Integrate Remembrance Day with literacy, through the use of the Tales of Animals in War newspaper. The newspaper will both engage your students in understanding the importance of Remembrance through articles about the role of animals during war and symbols of remembrance, as well as learning about the purpose, structure, and features of newspapers and stories.

Pre-Reading

Share the front page of the newspaper with the students. Read aloud some of the articles’ titles and perhaps the front page. Ask the students to predict what some of the stories inside the newspaper may be about, given the title. Point out other elements of the newspaper (i.e. photos, activities, etc.).

Features of an Article

Discuss how reporters tell people about important events and interesting information in their articles. You may wish to discuss the features of an article:

  • a headline – a title that makes people want to read the article;
  • a byline (the writer who wrote the article);
  • use of the "5 Ws and H" of journalism: Who? What? When? Where? Why? and How?;
  • illustrations to give more information (map, graph, photograph, etc.).

Exploring the Newspaper

Hand out a copy (paper or electronic) of the newspaper Tales of Animals in War to each student and allow them time to explore their copy. After your students have had sufficient time to explore the paper, you may wish to spend some time discussing what they have seen and read. Get them to tell you what the paper is about and what each of the animals discovered in their travels and visits. What was their favourite part?

A story map can help your students identify the different stories that make up the Tales of Animals in War publication, and to remember who the characters are, what they plan to do, and what happened in the newspaper.

What is Tales of Animals in War about? Print off a story map for each student to help them organize their findings.

  • Characters: Who or what is the story about?
  • Setting: Where and when does the story take place?
  • Issue: What is (are) the issue(s) or topic(s) of the newspaper?
  • Events: What happens in the story?
  • Conclusion: How does the story end?

Story Map

This publication is available upon request in alternate formats.
PDF Version

  • Main Characters
  • Title
  • Setting
  • Issue
  • Events – what did they do
  • Conclusion

Extension Activities

Remembrance Clubhouse Members Biographies (Grade 5-6)

A biography is a non-fiction story. It is a story about someone else’s life (an autobiography is the story of your own life). It’s impossible to include every detail about someone’s life in a biography. However, most biographies include these things:

  • The person’s name
  • When and where the person was born
  • Something about the person’s family
  • Important events in the person’s life
  • Things that are special about the person
  • Information about what the person likes to do.

A good biography should include information that is INTERESTING to readers. As well, information should be correct, or accurate. To get accurate information, you need to read about it, or watch videos or conduct your own interviews.

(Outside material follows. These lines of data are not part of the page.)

DFT results

With PBEsol+D3, we obtain for the monoclinic Lu2Si2O7 (0 1 0) surface [P2_1/c] (5.3 Å film) an electron affinity χ of 2.73 eV.

Calculations on N-site C in tetragonal CuPdBa2N [P4/mmm] (1 in 6) with SCAN+rVV10 yield a mean density of states in a window of roughly ±0.4 eV centred on EF of 0.284 states/eV per atom.

With HISS, we obtain for a neutral Se monovacancy (site 1 of 5) in trigonal ordered In0.875Ga0.125Te0.375Se0.625 [P3m1] (48-atom cell) a calculated maximum gap around the Fermi energy of 0.831 eV and a calculated HOMO-LUMO gap of 0.831 eV.

With DFT-PBEsol, we obtain for the trigonal La2BaSe3 (10-10) surface [P-3m1] (11.3 Å film) a workfunction of 3.33 eV.

With DFT-PBEsol, we obtain for Ga-site Ni in MAX-phase GaTa2C (1 in 8) (remark: doubtful) a substitution energy of 0.91 eV.

Calculations on cubic ZrSr6O8 [Fm-3m] with MS2 (remark: doubtful: it includes the strain energy of another functional's geometry) yield an E_form of -2.96 eV/atom.

Calculations on monoclinic SrAs3 [C2/m] with DFT-r2SCAN yield an average distance between As and its 2 nearest neighbours of 2.458 Å.

Calculations on Ca substituting for La (8-fold site) in SrMg4La5 [P4/mmm] (1 in 20) with HSE12s yield a mean density of states in a window of roughly ±0.4 eV centred on EF of 0.978 states/eV per atom.

With DFT-r2SCAN, we obtain for tetragonal ordered Hf4.5Ti0.5In [P4/mmm] a unit-cell parameter a of 4.409 Å and a c of 13.24 Å.

With DFT-PBEsol, we obtain for a neutral P monovacancy in monoclinic In6P2As3Sb [P2/m] (24-atom cell) a mean density of states in a window of roughly ±0.4 eV centred on EF of 0.368 states/eV per atom.

With DFT-PBEsol, we obtain for Ge-site Pt in cubic Fe3Ge [Pm-3m] (1 in 8) a mean density of states in a window of roughly ±0.4 eV centred on EF of 0.826 states/eV per atom, a spin polarisation of the electronic states near the Fermi level of -35.92 %, a M_tot per cell of 52.83 Bohr magnetons and a largest local magnetic moment (spin contribution) of 2.250 Bohr magnetons.

Calculations on tetragonal Ti4N3 [I4/mmm] with r2SCAN+D3(BJ) yield an E_form of -1.80 eV/atom.

Calculations on the (100) surface of CsCu2Cl2I [P21/m] (21.2 Å film) with DFT-r2SCAN yield an electron affinity χ of 2.08 eV.

Calculations on the orthorhombic Al5AuPtSr (1 0 0) surface [Imm2] (4.1 Å film) with DFT-r2SCAN yield a surface energy γ of 1.22 J/m².

With HSE12s, we obtain for the (10-10) surface of Mg2NiSi [P63/mmc] (7.1 Å film) (remark: doubtful: it includes the strain energy of another functional's geometry) a surface energy γ of 1.36 J/m².

Calculations on a neutral Te antisite on the Ga site (next to 1 In, 1 Se and 2 Te) in a sheet of ordered In0.75Ga0.25Te0.125Se0.875 (32-atom cell) with HISS yield an electron affinity χ of 4.72 eV.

Write a biography about one of the Remembrance Clubhouse Ancestors using their family tree, or the Tales of Animals in War poster, and also the articles in the 2006 edition of Tales of Animals in War.

Use the biography organizer:

This publication is available upon request in alternate formats.
PDF Version

  1. Name
  2. Birth Information (Date, Parents, Location)
  3. Which Conflict / War Did They Serve In?
  4. Important Events or Experiences in War
  5. Roles or Responsibilities
  6. More Interesting Information

Remembrance Day Reporters (Grade 5 – 6)

  1. Tell your students that they will be covering the Remembrance Day Ceremony in your school, or the National Remembrance Day Ceremony broadcast on T.V. from Ottawa on November 11 at 11:00 am.
  2. Ask them to bring a notepad, pencil and Who What When Where Why Chart to the event.
  3. Ask them to take jot notes of what’s going on. What is the event? Who is participating, and what are they doing? Where is the event taking place? Why is the event happening (purpose of the ceremony)?
  4. Look and listen for details. How is the event happening? What is the order of events: What are some of the sights and sounds? (was there two minutes of silence, what music was played, was there a video or multimedia presentation, photographs or images seen?) Take jot notes so you don’t forget.
  5. Organize your jot notes.
  6. Use the information you’ve collected to write an article about the event (a paragraph).
  7. Display the articles in the hallway at your school, or publish them in your school’s online newsletter or website.

Community Announcements

Remembrance Day is the best time to either introduce or deepen the understanding of remembrance and its relevance in today's society. Encourage youth to spread the word about Remembrance Day. Consider asking your students to write about your Remembrance Day assembly in the school's newsletter or website or in notices to parents.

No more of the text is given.